A day of mixed weather and a depleted team would normally make for a short entry in our watermill blog, but we managed to make something of the day.
Jonathon and Kim laid the last few planks to complete the hay-loft flooring.
The only tricky bit was cutting the last board to width along its length, a task which lead to a fair amount of discussion.
A portable circular saw, recently donated to the mill, proved to be an excellent tool for the job and the last plank was nailed in place.
John dodged the weather and finished pointing up around the window we re-fitted last week. With help from Headley, Kim and Richard he also got the second repaired window back into position but not yet bricked in place.
The new timber is very obvious at the bottom of both windows but should fade with time. The insides of the frames were limewashed but we are not sure about the outsides.
Headley spent most of the day re-arranging the west end of the workshop, trying to make space for the chaff-cutter to be re-assembled.

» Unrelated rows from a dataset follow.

Simulation summary

1. ZrTi2N3 in P-3m1: optB88-vdW formation energy -1.97 eV/atom
2. IrRh2Co3 in Cm: r²SCAN (remark: doubtful: it includes the strain energy of another functional's geometry) formation energy 0.02 eV/atom
3. KAl2TaO6 in P4mm: MACE-MPA-0 (machine-learned potential) formation energy -2.50 eV/atom
4. ordered Sn0.5Ge0.25Si0.25Se2 in Cmm2: revPBE (remark: doubtful: it includes the strain energy of another functional's geometry) formation energy 0.03 eV/atom
5. Sc5InN6 in C2/m: vdW-DF (remark: doubtful: it includes the strain energy of another functional's geometry) formation energy -1.79 eV/atom
6. GeSi5C5Sn in P3m1: LDA (remark: doubtful: it includes the strain energy of another functional's geometry) formation energy 0.21 eV/atom
7. HfCSe4 in C2/m: PBEsol formation energy -0.05 eV/atom
8. Hf2MoN3 in P-3m1: PET-OMAD-S (machine-learned potential) formation energy -1.39 eV/atom
9. Hf3C2 in P6_3/mmc: PET-MAD-S 1.6 (machine-learned potential) formation energy -0.80 eV/atom
10. PbSnO3 (lead metastannate) in Amm2: PBE formation energy -1.35 eV/atom
11. InGe2TaO6 in P4/mmm: PBEsol formation energy -1.51 eV/atom
12. CuSbTe2 (copper antimony ditelluride) in R-3m: SevenNet-0 (machine-learned potential) formation energy -0.05 eV/atom
13. ScTaO4 (scandium tantalate) in Pc: LDA (remark: doubtful: it includes the strain energy of another functional's geometry) formation energy -3.57 eV/atom
14. AsPN2I4 in Cm: PBE+D3(BJ) formation energy -0.06 eV/atom
15. YSc2Ga3N6 in C2: PET-OMat-S (machine-learned potential) formation energy -0.90 eV/atom
16. ordered Ga0.25Sc0.75N in P-43m: PBE formation energy -1.25 eV/atom
17. PbGe3 in P-6m2: PBEsol formation energy 0.18 eV/atom
18. ordered Cs0.5Rb0.5PbF3 in P4/mmm: PET-MAD-S 1.6 (machine-learned potential) formation energy -2.70 eV/atom
19. ZrCd3 in I4/mmm: r²SCAN formation energy -0.09 eV/atom
20. ordered CdS0.25Se0.5Te0.25 in Pm: r²SCAN formation energy -0.69 eV/atom
21. Heusler VNi2Sn in Fm-3m: WC (remark: doubtful: it includes the strain energy of another functional's geometry) formation energy -0.16 eV/atom
22. AuBiF4 in Cmmm: LDA (remark: doubtful: it relaxed to a cell whose proportions differ from the given one's by over 8%) formation energy -1.63 eV/atom
23. Zn2InAlO5 in P63/mmc: MACE-MPA-0 (machine-learned potential) formation energy -2.04 eV/atom
24. Fe3AlO6 in R3: PBE formation energy -1.67 eV/atom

First-principles data

HfIn6 (Fm-3m, cubic); MACE-MPA-0 (machine-learned potential) (remark: without LO-TO splitting); highest optical phonon frequency at Γ: 155 cm^-1
Be2CdZn2Se5 (R3m, rhombohedral); PBEsol (remark: without LO-TO splitting); highest optical phonon frequency at Γ: 540 cm^-1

First-principles data

Compound, System, Theory, Remark, Result
"SiOCH, modeled as methylated amorphous SiO2 with 2.8 Si-CH3 and 1.4 OH per nm²", "reaction O-H* + Mo(cht)(CO)3 → O-Mo(CO)3(cht·H)* (Mo(cht)(CO)3 = tricarbonyl(cycloheptatriene)molybdenum), surface cell area 1.45 nm²", HSE06-D3(BJ)//r2SCAN+rVV10, r2SCAN+rVV10 missed its lab check on barriers; a lower path may exist; a structure isn't fully relaxed; one patch of a glass that a learned potential made; the slab may have a lower form, energy barrier with respect to the adsorbed state 1.00 eV; apparent barrier (transition state vs. separated reactants) 0.10 eV
"Si(100)-(2×1), with one OH and one H on each dimer, and every OH on the same side of the row", "reaction O-H* + O-Si(SiCl3)Cl2* → (O)2Si(SiCl3)Cl* + HCl (later ligand exchange; following O-H* + Si2Cl6 → O-Si(SiCl3)Cl2* + HCl; the grafted Si is bonded to one O of the surface; SiCl3 = trichlorosilyl), 1.18 nm² cell", RPBE//r2SCAN+rVV10, r2SCAN+rVV10 missed its lab check on barriers; may be largely strain, activation energy 1.56 eV; reverse barrier from the adsorbed products 0.37 eV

Once this machine is back together it will be difficult to move far so we want to build it where it is going to stay.
Derek managed to light a bonfire in spite of the rain showers but it never really got going. Still, the continued efforts are getting the undergrowth on both sides of the mill under control.

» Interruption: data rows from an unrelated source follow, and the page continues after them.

alpha-Ge3N4, (10-10) in-plane biaxial strain of -1% by PET-OMAD-S (machine-learned potential) -> energy relative to the unstrained cell 2.547 meV/atom, mean in-plane stress, positive in tension -3.295 GPa
ordered Mg0.2Cd0.8S0.8Se0.2 (R3m, rhombohedral) by PET-OMat-S (machine-learned potential) -> energy of formation -0.79 eV/atom
ZnMg2Pd (P4/mmm, tetragonal) by revPBE -> energy of formation -0.41 eV/atom
Mn2NiP2O8 (P21/c) by PBE+U -> largest spin moment on one atom 4.640 μB
beta-Cu2P2O7, under biaxial strain of +1% in the (100) plane, other dimensions fixed by GGA-PBEsol (remark: not the ground state) -> density of states within about 0.4 eV of the Fermi level 0.191 states/eV per atom, spin polarisation near the Fermi level -20.27 %, largest spin moment on one atom 0.594 μB, energy relative to the unstrained cell 1.503 meV/atom, mean in-plane stress, positive in tension 2.682 GPa
GeSi9 (R3m) by GGA-PBEsol (remark: without LO-TO splitting) -> top optical phonon 503 cm-1
ZrSiC2 (P3m1, trigonal) by GGA-PBE (remark: doubtful) -> mean electron mass 0.24 m_e
SnHfCa2O6 (Fm-3m, cubic) by revPBE -> energy of formation -2.55 eV/atom
WTaN2 (Pmm2, orthorhombic) by PET-OMat-S (machine-learned potential) (remark: without LO-TO splitting) -> top optical phonon 591 cm-1
Ni3CoSi8 (Pmmm, orthorhombic), (001) in-plane biaxial strain of +1.5% by GFN1-xTB (tight binding) -> volume 14.8 Å³/atom
NiPtFeMn (Pmmm, orthorhombic) by DFT-LDA -> volume 11.8 Å³/atom
wurtzite SiC, -0.5% strain applied along the [0001] axis by non-SCC DFTB (tight binding) -> lowest optical phonon at the zone centre (negative if imaginary) 274.1 cm⁻¹
Li3Ti8O16 (P-4m2), +3% uniaxial strain along [001] by optB88-vdW -> density of states within about 0.4 eV of the Fermi level 0.291 states/eV per atom
ordered MoS1.25Se0.75 (Cm, monoclinic), (100) in-plane biaxial strain of -2.4% by PBE+D3(BJ) -> volume 17.4 Å³/atom
ordered Hf0.25Zr0.25Ti0.5N (Pmmm, orthorhombic), under biaxial strain of +1.6% in the (010) plane, other dimensions fixed by GGA-PBE -> density of states within about 0.2 eV of the Fermi level 0.432 states/eV per atom, energy relative to the unstrained cell 10.71 meV/atom, mean in-plane stress, positive in tension 9.616 GPa
ordered KTa0.5Nb0.5O3 (P4/mmm, tetragonal) by GGA-PBEsol (remark: doubtful) -> mean electron mass 0.39 m_e
Al2GaYN4 (P-42m, tetragonal), using the ScGaAl2N4 cell parameters by GGA-PBEsol -> elastic constant C33 258.8 GPa, elastic constant C44 62.99 GPa, Poisson's ratio (Hill average) 0.391, longitudinal speed of sound in a polycrystal 7.629 km/s, transverse speed of sound in a polycrystal 3.228 km/s, elastic Debye temperature 479.8 K
ordered MgS0.5Se0.5 (Cm, monoclinic) by PET-OMAD-S (machine-learned potential) -> energy of formation -1.32 eV/atom
FeMnP2S6, isolated sheet by GGA-PBEsol -> electron affinity 4.50 eV
CaH2 (P42/mnm, tetragonal), under an applied pressure of 16 GPa by GGA-PBE -> lattice constant a 4.341 Å, lattice constant c 3.631 Å, density 2.043 g/cm³, mean distance to the nearest neighbour 2.018 Å, shortest distance from Ca to another atom 2.018 Å; vs experimental value: CaH2 (orthorhombic, Pnma) at ambient pressure: density = 1.9 g/cm³ (calculated from unit cell)
AgMnO2 (Cmcm), +2% biaxial strain in the (001) plane by GGA-PBEsol -> net moment 1.00 μB/atom
MoReS2Te2, sheet, +2.4% uniaxial strain along a shortest lattice vector by GGA-PBEsol -> density of states within about 0.2 eV of the Fermi level 0.578 states/eV per atom, energy relative to the unstrained cell 4.956 meV/atom, uniaxial stress, positive in tension 1.890 N/m
Hf2Si4C3Ge3 (P3m1) by rev-vdW-DF2 -> energy of formation 0.11 eV/atom
B1 MgSe, +1.5% strain applied along the [110] axis by r2SCAN meta-GGA -> static permittivity 17.9
Sn4Se3S5 (Cm) by r2SCAN+rVV10 -> volume 24.4 Å³/atom
As3Sb (Pm, monoclinic), under an applied pressure of 2 GPa by DFT-LDA (remark: without LO-TO splitting) -> top optical phonon 214 cm-1
PtCoFe2 (Pmm2, orthorhombic), under biaxial strain of +1.6% in the (001) plane, other dimensions fixed by GGA-PBE -> net moment 1.99 μB/atom
Co3NiRu2Ta2 (C2/m, monoclinic) by MACE-MPA-0 (machine-learned potential) -> bulk modulus 246 GPa
bcc Fe, under biaxial strain of +3% in the (001) plane, other dimensions fixed by GGA-PBE -> density of states within about 0.2 eV of the Fermi level 1.041 states/eV per atom, mean Fermi velocity 3.630 10⁵ m/s, spin polarisation near the Fermi level 33.16 %, largest spin moment on one atom 2.278 μB, energy relative to the unstrained cell 25.33 meV/atom, mean in-plane stress, positive in tension 10.67 GPa; vs experimental value: unstrained Fe (α, Im-3m): ordered moment = 2.175 μB (for Fe, 300 K, spin moment)
A15 AuTa3 by PET-OMat-S (machine-learned potential) (remark: without LO-TO splitting) -> top optical phonon 220 cm-1
In2AlAs2Sb (Imm2) by r2SCAN meta-GGA (remark: doubtful: it includes the strain energy of another functional's geometry) -> energy of formation -0.36 eV/atom
tetra-auricupride (CuAu), (001) in-plane biaxial strain of +1% by PBE+SOC -> theoretical band gap 0.00 eV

Towards the end of the day we had a visit from Dr Paul Stamper, the Heritage Protection Adviser for English Heritage. Richard and Headley gave him a conducted tour of the watermill that he found very interesting, taking lots of pictures.
His task is to guide English Heritage's advice to the Secretary of State about whether the mill should be a listed building in its own right. He seemed to think the watermill was worthy of listing but probably not important enough to justify a star rating.
It will be a while yet before we know the outcome of his visit but as soon as we know it will be reported in this Watermill Blog.